*PASSAGE*
Monday , September 18, 2017 - 5:15 AM
A separation-of-powers conflict is brewing between some Utah sheriffs and county governments. Rep. Paul Ray, R-Clearfield, says commissions are meddling in sheriff’s operations and he wants to change state laws to strengthen sheriffs’ autonomy.
Here are existing key provisions of the Utah Code that specify powers and duties of elected county sheriffs, commissioners and auditors.
Preserve the peace
Make all lawful arrests
Provide court security and inmate transportation to and from court appearances
Take charge of and keep the county jail and the jail prisoners
Serve all process and notices as prescribed by law
Manage search and rescue services in his county
Provide law enforcement service as provided in any inter-local agreements
May generally direct and supervise all elected county officers and employees to ensure compliance with general county administrative ordinances, rules, or policies
May not direct or supervise other elected county officers or their sworn deputies with respect to the performance of the professional duties of the officers or deputies
May examine and audit the accounts of all county officers having the care, management, collection, or distribution of money belonging to the county, appropriated to the county, or otherwise available for the county's use and benefit
May investigate any matter pertaining to a county officer or to the county or its business or affairs, and may require the attendance of witnesses and take evidence in any such investigation.
Nothing in this section may be construed to prohibit the county executive or county legislative body from initiating an action for removal or prosecution of an elected county officer as provided by statute.

*TASK INSTRUCTIONS*
Use the text on the powers of Utah county officials to answer these questions.
1. Which representative wants to change state laws to strengthen sheriffs' autonomy?
2. To and from what is inmate transportation to be provided?
3. Whose attendance may be required in an investigation of a matter pertaining to a county officer?

*RECORDED INFORMATION*
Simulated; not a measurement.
{"formula": "Cu2HgGeSeS3", "space_group": "Cm", "property": "self-trapping of a carrier as a small polaron", "of": {"carrier": "hole"}, "method": {"name": "r²SCAN supercell at one k-point, searched from several distortions in PBEsol, with the carrier's self-interaction avoided by taking its energy from an orbital of the distorted, neutral cell and its forces from a run with a twentieth of it", "program": "VASP 6.6.1, with our DFT code for the permittivities", "known_error": "In 34 cases in oxides and halides, of which only three were free holes, it agreed with measurement on whether a carrier traps itself."}, "notes": ["A starting distortion around a single atom was calculated for Cu, S and Se, and for no other element.", "Only a few of the crystal's bonds and sites were distorted, so a trap elsewhere isn't ruled out.", "The values leave out spin–orbit coupling.", "The remaining notes are on the crystal's structure and ground state.", "r²SCAN puts Cu's and Ag's filled d levels too high, so such a compound's gap is typically 0.6 to 1.1 eV too narrow, and can close."], "structure": {"cell": {"a": 7.894, "b": 7.877, "c": 6.596, "beta": 126.21}, "sites": [["Cu", "4b", 0, 0.2351, 0], ["Hg", "2a", 0.4911, 0, 0.4839], ["Ge", "2a", 0.9815, 0, 0.4806], ["Se", "2a", 0.3548, 0, 0.7649], ["S", "2a", 0.8938, 0, 0.7505], ["S", "4b", 0.3546, 0.2751, 0.2156]], "relaxed_in": "r²SCAN", "starting_structure": "a calculated one from the Open Quantum Materials Database"}, "values": {"trapping_energy_eV": 0.0}, "ground_state": {"method": "r²SCAN", "program": "our DFT code", "energy_above_hull_meV_per_atom": 24, "magnetic_order": "none"}, "notes_on_the_results": {"notes": ["The supercell has 48 atoms, and its images lie 10.3 Å apart. In that cell, at one mean-value k-point, away from Γ, VASP relaxed seven starting distortions with PBEsol, in which none bound the hole, and then the likeliest of them with r²SCAN. In r²SCAN, at that k-point, the undistorted cell's highest filled orbital is 63% on Cu, 22% on S and 10% on Se, counting only what lies within spheres about the atoms.", "No self-trapped hole was found. From the likeliest starting structure it spread too far to count as localised in both functionals, even when the forces that it exerts on the atoms were artificially increased. So the trapping energy is given as 0. A large polaron, wider than the cell, isn't ruled out."]}, "run_times": {"this_property": ["Our DFT code, r²SCAN single point (8 atoms, 60 k-points): 10 s on 4 vCPUs (AMD EPYC).", "Our DFT code, r²SCAN DFPT permittivity and Born charges with their ground state (8 atoms, 60 k-points): 2.8 min on 16 vCPUs (AMD EPYC).", "Our DFT code, r²SCAN DFPT Γ-point phonons with their ground state (8 atoms, 60 k-points): 13 min on 16 vCPUs (AMD EPYC)."]}}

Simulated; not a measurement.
{"formula": "TiVNi", "space_group": "P4/nmm", "property": "plasma frequency and Fermi velocity", "method": {"name": "r²SCAN", "program": "The DFT code and BoltzTraP2 26.3.1", "known_error": "In our tests on 28 metals, its plasma frequencies missed the measured ones by 13% in the median and were mostly too high, most of all in the magnets Fe and FeSn, at 1.7 and 2.6 times the measured."}, "notes": ["BoltzTraP2 interpolated the bands from 4080 irreducible k-points. The sums over the Fermi surface are at 300 K, without spin–orbit coupling, averaged over magnetic domains. The plasma frequency is Drude's, unscreened. All electrons are taken to have one mean free path λ, which isn't calculated. Correlations that make electrons heavier are left out.", "These are the figures of the magnetic order that is given, and can change much with that order."], "caution": "The crystal's structure or ground state is in some doubt; see the notes after the results.", "structure": {"origin_choice": 2, "cell": {"a": 3.092, "c": 8.417}, "sites": [["Ti", "2c", 0.25, 0.25, 0.227], ["V", "2c", 0.25, 0.25, 0.5708], ["Ni", "2c", 0.25, 0.25, 0.9162]], "relaxed_in": "r²SCAN", "starting_structure": "a calculated one from the Alexandria database"}, "values": {"plasma_frequency_eV": 3.4, "rms_fermi_velocity_1e5_m_per_s": 2.64, "resistivity_times_mean_free_path_1e-16_ohm_m2": 12.3, "lowest_plasma_frequency_eV": 3.07, "highest_plasma_frequency_eV": 3.56, "resistivity_times_mean_free_path_along_best_axis_1e-16_ohm_m2": 10.9, "resistivity_times_mean_free_path_along_worst_axis_1e-16_ohm_m2": 16.7}, "ground_state": {"method": "r²SCAN", "program": "dft", "energy_above_hull_meV_per_atom": 57, "magnetic_order": "antiferromagnetic"}, "notes_on_the_results": {"notes": ["The plasma frequency is 3.56 eV in the ab plane and 3.07 along c, with a root mean square of 3.40. On their own k-mesh, these sums have 0.85 states per eV and atom at the Fermi level.", "The resistivity times λ is 10.9 × 10⁻¹⁶ Ω m² in the ab plane and 16.7 along c, with a harmonic mean of 12.3.", "The remaining notes are on the crystal's structure and ground state.", "Only some starts reach its moments, and DFT often gives such a metal moments that the real one lacks, so this one's may not be real."]}, "run_times": {"this_property": ["r²SCAN single point with band energies, 20 runs (12 atoms, 512 k-points, spin-polarised): from 20 s (bands at 92 k-points) to 42 s (bands at 320 k-points) on 16 vCPUs (AMD EPYC), summing to 11 min.", "BoltzTraP2, band interpolation and Boltzmann transport, 4 runs (12 atoms): from 6 s (20 bands, 92 irreducible k-points) to 13 s (22 bands, 1,452 irreducible k-points) on 4 vCPUs (AMD EPYC), summing to 33 s.", "BoltzTraP2, band interpolation and Boltzmann transport (12 atoms, 22 bands, 4,080 irreducible k-points): 81 s on 32 vCPUs (AMD EPYC).", "Together these used 3.7 vCPU-hours."]}}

*RESPONSE BELOW*
1. Rep. Paul Ray, R-Clearfield
2. Court appearances
3. Witnesses